Great video! In case of assembly program you would need to figure out the test logic and hardcode correct result without spending more bytes. This copy protection was logically checking for invalid parity bits in those special sectors.
Copy Q was my go-to program back in the day. It was amazing. I used it for mostly legal copies but in some cases My friends and I made up weird grey area rules about piracy back in the day… at least one of use had to own the original game but everyone else was free to copy it as long as you didn’t share it to someone who wasn’t a “real friend”
I had Maverick and I used to order all the parameter disks. Some of the protection schemes like V-Max required more memory to be installed in the drive. Protection schemes were pretty annoying, such as causing the head to rattle and cause problems later on. They would put a deliberate errors on the disk and have the program check for the error before continuing. Those were easily defeated by Maverick’s parameter disk. To copy disks with RapidLoc, you would need to place Maverick in nibble mode and will copy the disk.

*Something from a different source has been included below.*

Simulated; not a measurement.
{"material": "TaAl₃ on GaN(000-1)", "family": "contacts to nitride semiconductors", "design": {"semiconductor": "GaN", "face": "(000-1)", "contact": "TaAl3"}, "name": "TaAl₃ on GaN(000-1)", "semiconductor": "GaN", "semiconductor_face": "(000-1)", "contact": "TaAl3", "contact_structure": "relaxed from COD 4312726", "contact_space_group": "I4/mmm", "spin": "none, so any magnetic order is left out", "terminating_element": null, "segregated_element": null, "method": "Periodic cells of alternating semiconductor and contact, each with two interfaces and its own orientation of the contact, which takes the strain. The learned potential PET-MAD chose each cell's endings and arrangement. Our DFT code then relaxed all but the semiconductor's middle in r²SCAN (PAW, 480 eV). A barrier joins r²SCAN's Fermi level to the bulk's HSE06 band edges through the electrostatic potential in that middle, with spin–orbit coupling in the valence edge. It is the named face's, and the interface energy is the mean of that face's and the opposite one's. The interface energy is against the bulk semiconductor and the strained contact, whose strain energy is the learned potential's, at the chemical potentials given, which are in the middle of any range that is left free, and against the pure element for any added atoms. That with no reservoir has each cell at the potentials that favour it least, of those that the two crystals allow. A relaxation has settled once its forces are under 0.12 eV/Å and the next step promises under 0.03 eV, or once they are under 0.35 eV/Å and two steps have gained under 0.03 eV.", "check_against_measurements": {"summary": "This method failed its comparison with measurements on such contacts. Against published electron barriers of 13 contacts on GaN and AlN, it was 1.16 eV off (root mean square), though studies of n-type and p-type layers differ by more than that among themselves. Within one study, the difference between two contacts was 1.00 eV off, which is worse than the 0.42 eV of predicting none. AlGaN₂, BN, most compounds and interface energies are unchecked. That comparison came before the search was made to favour stoichiometric faces, and a rerun of most of its cases was still worse than predicting none. The calculated gaps of GaN and AlN are 3.15 and 5.61 eV, against a measured 3.43 (Liu et al., MRS Proceedings) and 6.02 (Physical Review B 82, 075208, 2010). So these values are this method's, and aren't known to be a real contact's.", "properties": {}}, "notes": ["on this polar face the barrier is rough, as the potential's slope in the semiconductor's middle is followed in a straight line to the face", "every interface is clean and at 0 K; the search lets the outer 3 to 4 Å of each crystal mix, which for a reactive metal can take up most or all of the contact, as that may be only 11 Å thick", "the search is short and can miss the lowest arrangement, and the barriers have no image lowering or band bending", "the k-mesh is shifted to leave out the zone's centre, so states at a band's very edge aren't sampled; a negative barrier means that the Fermi level lies in the band, and its size is rough", "VASP supplied the band edges' small steps from the k-mesh to the true extrema, and the spin–orbit shift", "in choosing the cells, any more or less N than a stoichiometric face has was priced at whichever end of the semiconductor's range of chemical potentials favours it least", "the search could add or remove outer atoms, so the element that meets the contact needn't be the one that usually ends this face"], "caution": "Some of these results are doubtful; see the notes after them.", "electron_barrier_eV": 1.41, "hole_barrier_eV": 1.74, "hse06_band_gap_eV": 3.15, "interface_energy_J_per_m2": -0.25, "interface_energy_with_no_reservoir_J_per_m2": 0.64, "values_are": "means over the cells", "cells_without_a_result": 0, "barrier_standard_error_eV": 0.27, "barrier_standard_error_is": "from the 0.27 eV by which such a contact's cells usually scatter", "chemical_potentials_against_the_elements_eV": {"Ga": -0.65, "N": -0.65, "Ta": -0.74, "Al": -0.25}, "cells": [{"contact_face": "(001)", "contact_strains_percent": [1.8, -2.0], "area_angstrom2": 44.0, "formula": "Al31Ga39N45Ta9", "electron_barrier_eV": 1.41, "hole_barrier_eV": 1.74, "interface_energy_J_per_m2": -0.25, "rough_electron_barrier_at_the_opposite_face_eV": 0.42, "k_mesh": [6, 4, 1], "largest_force_eV_per_angstrom": 0.076, "relaxation_settled": true, "thickest_mixed_layer_angstrom": 0.6, "contact_atoms": 40, "contact_atoms_over_3.6_angstrom_from_the_semiconductors": 24, "structure_from_the_learned_potential": {"lattice_angstrom": [[4.783, 2.761, 0.0], [-6.377, 5.523, 0.0], [-2.044, 1.321, 36.132]], "species": ["Al", "Al", "Ta", "Al", "Ta", "Ta", "N", "Al", "Al", "Al", "Al", "N", "N", "Al", "N", "N", "N", "Ga", "Ga", "Ga", "Ga", "Ga", "N", "N", "N", "N", "Ga", "Ga", "Ga", "Ga", "Ga", "N", "N", "N", "N", "N", "Ga", "Ga", "Ga", "Ga", "Ga", "N", "N", "N", "N", "N", "Ga", "Ga", "Ga", "Ga", "Ga", "N", "N", "N", "N", "N", "Ga", "Ga", "Ga", "Ga", "Ga", "N", "N", "N", "N", "N", "Ga", "Ga", "Ga", "Ga", "Ga", "N", "N", "N", "N", "N", "Ga", "Ga", "Ga", "Ga", "Ga", "N", "N", "N", "N", "N", "Ga", "Ga", "Ga", "Al", "Ga", "N", "N", "N", "N", "N", "Al", "Al", "Al", "Al", "Al", "Al", "Al", "Ta", "Ta", "Ta", "Al", "Al", "Al", "Al", "Al", "Al", "Ta", "Ta", "Ta", "Al", "Al", "Al", "Al", "Al", "Al", "Al", "Al", "Al"], "cartesian_positions_angstrom": [[3.545, 2.684, -13.108], [-3.861, 4.465, -13.107], [2.143, 4.904, -13.134], [-0.272, 3.509, -12.864], [-1.514, 5.925, -13.006], [1.199, 1.227, -13.005], [1.594, 0.96, -10.221], [1.597, 2.863, -10.687], [-3.186, 5.513, -10.673], [0.099, 5.467, -10.687], [-1.611, 2.751, -10.582], [-1.554, 6.418, -10.222], [3.204, 3.659, -10.015], [-0.004, 0.002, -10.67], [-0.009, 3.674, -10.009], [-3.196, 3.703, -10.012], [0.021, -0.017, -7.507], [3.186, 3.671, -8.059], [-0.006, 3.675, -8.056], [-3.194, 3.682, -8.059], [-1.575, 6.424, -8.118], [1.591, 0.94, -8.117], [1.591, 2.75, -7.458], [-3.189, 5.545, -7.506], [-1.602, 2.753, -7.445], [-0.007, 5.52, -7.456], [-3.187, 5.531, -5.512], [-1.594, 2.76, -5.486], [-0.002, 5.524, -5.49], [0.008, -0.006, -5.511], [1.596, 2.755, -5.49], [-4.783, 6.436, -4.886], [-3.19, 3.689, -4.886], [-1.596, 6.443, -4.885], [3.196, 3.674, -4.886], [0.003, 3.681, -4.878], [-4.783, 6.443, -2.917], [-3.188, 3.682, -2.917], [-1.594, 6.443, -2.917], [3.188, 3.682, -2.917], [0.0, 3.682, -2.917], [-3.188, 5.522, -2.277], [-1.594, 2.761, -2.277], [0.0, 5.522, -2.277], [0.0, 0.0, -2.277], [1.594, 2.761, -2.277], [-3.188, 5.522, -0.32], [-1.594, 2.761, -0.32], [0.0, 5.522, -0.32], [0.0, 0.0, -0.32], [1.594, 2.761, -0.32], [-4.783, 6.443, 0.32], [-3.188, 3.682, 0.32], [-1.594, 6.443, 0.32], [3.188, 3.682, 0.32], [0.0, 3.682, 0.32], [-4.783, 6.443, 2.277], [-3.188, 3.682, 2.277], [-1.594, 6.443, 2.277], [3.188, 3.682, 2.277], [0.0, 3.682, 2.277], [-3.188, 5.522, 2.917], [-1.594, 2.761, 2.917], [0.0, 5.522, 2.917], [0.0, 0.0, 2.917], [1.594, 2.761, 2.917], [-3.193, 5.529, 4.868], [-1.594, 2.764, 4.865], [0.0, 5.525, 4.866], [0.006, 0.006, 4.875], [1.595, 2.757, 4.87], [-4.779, 6.445, 5.53], [-3.188, 3.685, 5.505], [-1.596, 6.442, 5.501], [3.186, 3.686, 5.499], [-0.0, 3.685, 5.504], [-1.613, 6.439, 7.449], [3.177, 3.678, 7.447], [-3.181, 3.699, 7.452], [0.012, 3.689, 7.45], [-4.775, 6.443, 7.507], [-1.619, 8.274, 8.069], [0.001, 5.539, 8.086], [-1.585, 2.763, 8.087], [1.587, 2.784, 8.111], [-3.17, 5.506, 8.146], [-1.575, 2.76, 10.01], [-0.011, 5.571, 10.01], [0.032, 0.022, 10.016], [-3.226, 5.537, 10.063], [1.587, 2.708, 10.092], [-4.767, 6.404, 10.531], [-1.648, 6.432, 10.685], [-3.161, 3.703, 10.693], [3.188, 3.69, 10.704], [-0.011, 3.742, 10.711], [-3.058, 3.32, 12.529], [-0.28, 4.03, 12.541], [-1.683, 6.642, 12.55], [3.313, 3.562, 12.564], [0.546, 0.344, 14.392], [1.435, 3.879, 14.55], [-2.328, 4.867, 14.558], [0.1, 6.187, 14.6], [-0.995, 2.565, 14.605], [2.923, 1.719, 14.629], [0.966, 2.114, 16.689], [-1.698, 6.732, 16.698], [-2.815, 3.004, 16.697], [3.363, 3.492, 16.702], [-4.093, 5.346, 16.687], [-0.424, 4.386, 16.699], [-2.252, 4.869, 18.83], [1.476, 3.952, 18.838], [0.432, 0.282, 18.843], [-0.916, 2.57, 18.825], [2.822, 1.658, 18.833], [0.141, 6.249, 18.822], [-0.403, 4.403, 20.975], [3.364, 3.507, 20.985], [-4.082, 5.332, 20.993], [-2.764, 3.045, 20.99], [0.972, 2.125, 20.985], [-1.726, 6.699, 20.977]]}, "structure_relaxed_in_r2scan": {"lattice_angstrom": [[4.783, 2.761, 0.0], [-6.377, 5.523, 0.0], [-2.005, 1.349, 36.217]], "species": ["Al", "Al", "Ta", "Al", "Ta", "Ta", "N", "Al", "Al", "Al", "Al", "N", "N", "Al", "N", "N", "N", "Ga", "Ga", "Ga", "Ga", "Ga", "N", "N", "N", "N", "Ga", "Ga", "Ga", "Ga", "Ga", "N", "N", "N", "N", "N", "Ga", "Ga", "Ga", "Ga", "Ga", "N", "N", "N", "N", "N", "Ga", "Ga", "Ga", "Ga", "Ga", "N", "N", "N", "N", "N", "Ga", "Ga", "Ga", "Ga", "Ga", "N", "N", "N", "N", "N", "Ga", "Ga", "Ga", "Ga", "Ga", "N", "N", "N", "N", "N", "Ga", "Ga", "Ga", "Ga", "Ga", "N", "N", "N", "N", "N", "Ga", "Ga", "Ga", "Al", "Ga", "N", "N", "N", "N", "N", "Al", "Al", "Al", "Al", "Al", "Al", "Al", "Ta", "Ta", "Ta", "Al", "Al", "Al", "Al", "Al", "Al", "Ta", "Ta", "Ta", "Al", "Al", "Al", "Al", "Al", "Al", "Al", "Al", "Al"], "cartesian_positions_angstrom": [[3.514, 2.638, -13.174], [-3.912, 4.431, -13.168], [2.085, 4.851, -13.165], [-0.318, 3.469, -13.031], [-1.556, 5.867, -13.106], [1.15, 1.202, -13.092], [1.603, 0.966, -10.156], [1.607, 2.864, -10.682], [-3.184, 5.525, -10.67], [0.096, 5.481, -10.685], [-1.614, 2.754, -10.63], [-1.553, 6.427, -10.158], [3.216, 3.665, -10.013], [0.005, 0.005, -10.67], [-0.005, 3.679, -10.028], [-3.191, 3.715, -10.012], [0.022, -0.01, -7.488], [3.192, 3.676, -8.075], [-0.006, 3.679, -8.082], [-3.193, 3.689, -8.075], [-1.577, 6.432, -8.129], [1.594, 0.942, -8.127], [1.591, 2.759, -7.456], [-3.187, 5.548, -7.487], [-1.6, 2.759, -7.447], [-0.005, 5.522, -7.456], [-3.188, 5.533, -5.514], [-1.595, 2.761, -5.496], [-0.003, 5.524, -5.5], [0.009, -0.004, -5.514], [1.593, 2.759, -5.5], [-4.782, 6.442, -4.877], [-3.19, 3.689, -4.88], [-1.596, 6.445, -4.876], [3.194, 3.677, -4.88], [0.002, 3.683, -4.872], [-4.783, 6.443, -2.917], [-3.188, 3.682, -2.917], [-1.594, 6.443, -2.917], [3.188, 3.682, -2.917], [0.0, 3.682, -2.917], [-3.188, 5.522, -2.277], [-1.594, 2.761, -2.277], [0.0, 5.522, -2.277], [0.0, 0.0, -2.277], [1.594, 2.761, -2.277], [-3.188, 5.522, -0.32], [-1.594, 2.761, -0.32], [0.0, 5.522, -0.32], [0.0, 0.0, -0.32], [1.594, 2.761, -0.32], [-4.783, 6.443, 0.32], [-3.188, 3.682, 0.32], [-1.594, 6.443, 0.32], [3.188, 3.682, 0.32], [0.0, 3.682, 0.32], [-4.783, 6.443, 2.277], [-3.188, 3.682, 2.277], [-1.594, 6.443, 2.277], [3.188, 3.682, 2.277], [0.0, 3.682, 2.277], [-3.188, 5.522, 2.917], [-1.594, 2.761, 2.917], [0.0, 5.522, 2.917], [0.0, 0.0, 2.917], [1.594, 2.761, 2.917], [-3.192, 5.528, 4.872], [-1.594, 2.765, 4.87], [0.0, 5.526, 4.871], [0.005, 0.005, 4.88], [1.595, 2.758, 4.874], [-4.778, 6.445, 5.524], [-3.188, 3.686, 5.503], [-1.596, 6.442, 5.5], [3.186, 3.687, 5.497], [0.0, 3.686, 5.5], [-1.61, 6.44, 7.454], [3.179, 3.681, 7.45], [-3.18, 3.7, 7.455], [0.013, 3.689, 7.452], [-4.775, 6.445, 7.501], [-1.614, 8.278, 8.062], [0.005, 5.538, 8.08], [-1.584, 2.768, 8.082], [1.589, 2.782, 8.105], [-3.173, 5.512, 8.143], [-1.576, 2.766, 10.012], [-0.007, 5.565, 10.011], [0.035, 0.023, 10.016], [-3.23, 5.547, 10.067], [1.594, 2.699, 10.09], [-4.768, 6.402, 10.568], [-1.641, 6.429, 10.667], [-3.161, 3.714, 10.683], [3.188, 3.697, 10.685], [0.002, 3.736, 10.702], [-3.127, 3.369, 12.515], [-0.264, 3.943, 12.533], [-1.665, 6.622, 12.524], [3.301, 3.57, 12.537], [0.569, 0.342, 14.401], [1.427, 3.856, 14.576], [-2.347, 4.861, 14.563], [0.077, 6.133, 14.585], [-1.041, 2.551, 14.593], [2.979, 1.745, 14.552], [0.959, 2.104, 16.679], [-1.701, 6.724, 16.682], [-2.831, 2.985, 16.701], [3.359, 3.479, 16.692], [-4.092, 5.331, 16.678], [-0.442, 4.371, 16.706], [-2.255, 4.855, 18.84], [1.466, 3.934, 18.852], [0.432, 0.27, 18.849], [-0.923, 2.553, 18.82], [2.821, 1.648, 18.82], [0.136, 6.239, 18.822], [-0.407, 4.382, 20.973], [3.343, 3.489, 20.976], [-4.102, 5.32, 20.98], [-2.78, 3.023, 20.981], [0.954, 2.1, 20.982], [-1.736, 6.69, 20.981]]}}], "notes_on_the_results": {"notes": ["in cell 1 one or more of the contact's atoms have at least four N neighbours, as in their nitride, which the mixed layer's thickness can miss; the barrier is that of this reacted interface", "in cell 1 the two interfaces together hold much more N than the semiconductor's formula gives, as the search could add and remove atoms; a real contact with less N to draw on could have another barrier", "a negative interface energy may mean that the two crystals gain by reacting, or may come from where a free chemical potential was put in its range. The barrier is that of the arrangements found, and another search could give a different one", "the search could add or remove atoms at the chemical potentials given, as if from a reservoir, and the interface energy includes what that gained; had the two crystals been their only source, with pure elements left over, the same cells would give 0.64 J/m², or less if those elements reacted in turn"]}, "run_times": ["structure search with the learned potential PET-MAD (124 atoms): 350 s on 16 vCPUs (Intel Xeon).", "r²SCAN relaxation in our DFT code (124 atoms): 177 s on 16 vCPUs (AMD EPYC).", "r²SCAN single point in our DFT code (124 atoms): 791 s on 16 vCPUs (Intel Xeon)."]}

A high school and college friend was known to have a collection of "backups" he was storing for his father, and I asked him how he came across them. Turned out his father worked down the road for a Commodore software dealer who would also rent out programs on floppy. If you were a first time customer, he'd throw in a copy/ nibbler program with a purchase of a box 100 blank floppies. His theory was if you liked a program, you'd buy a copy to keep the program authors employed so they make more programs. His copies would pay for themselves by being rented enough, and he also sold programs through mail order ads in magazines. When I finished junior college and got a real job, my interest changed to PC compatibles.
Coming from the TI99 world I was surprised to see there wasn't an in-house "Disk Manager" like TI had (indeed they had 3 versions in their short stint). Then poking around Super Snapshot 5 on the Maxi and I saw there is a disk / file management system built right into that .... you should do a video on that as it's quite useful, and to me, again coming from TI99 world, the only right way to go for such utility is cartridge all the way, so I'm glad to see that's there in cartridge form, even if it wasn't from Commodore themselves. (Incidentally if I'm missing something and there IS a disk manager cart from Commodore, let me know as I'd like to check that out).
I think that's the first time I've seen a 5¼" disk with write-protect notches AND index holes cut for both sides. In fact even the notches on the disks I have were all cut by myself as far as I recall.
Bringing back memories here. I have all kinds of my childhood commodore stuff and should dig it all back out. Some of my trick kit is an Indus GT (1541 replacement hot rod drive), Warp Speed Cartridge (Cinemaware) and all my Computer Mart software (parameters and copy stuff)..... I was a great little pirate. Cheers! 🏴☠️
You got lucky. I recall reversing a C64 game that downloaded scrambled ML code into the 1541 memory, unscrambled it and ran it there to do the copy protection check (unformatted track or extra track, can't recall, it's been a while). A few scrambled NOP's later, voila! This was harder than hardware dongles 🙂
I recently bought an “Atari mystery cart” on eBay that turned out to be a Commodore 64 cart full of disk nibbler utilities under a menu titled “*STARSHOOTERS* COPIERS.” It was one of those “Jason-Ranheim Company” CPR3 EPROM carts in a PCCH2 shell intended to be used with The Promenade C1 EPROM programmer. No doubt, these utilities were dumped and assembled using the J-R Company’s CAPTURE cart and software to make a save state after each was loaded into RAM the traditional way… after passing their own validations/protection checks. ;)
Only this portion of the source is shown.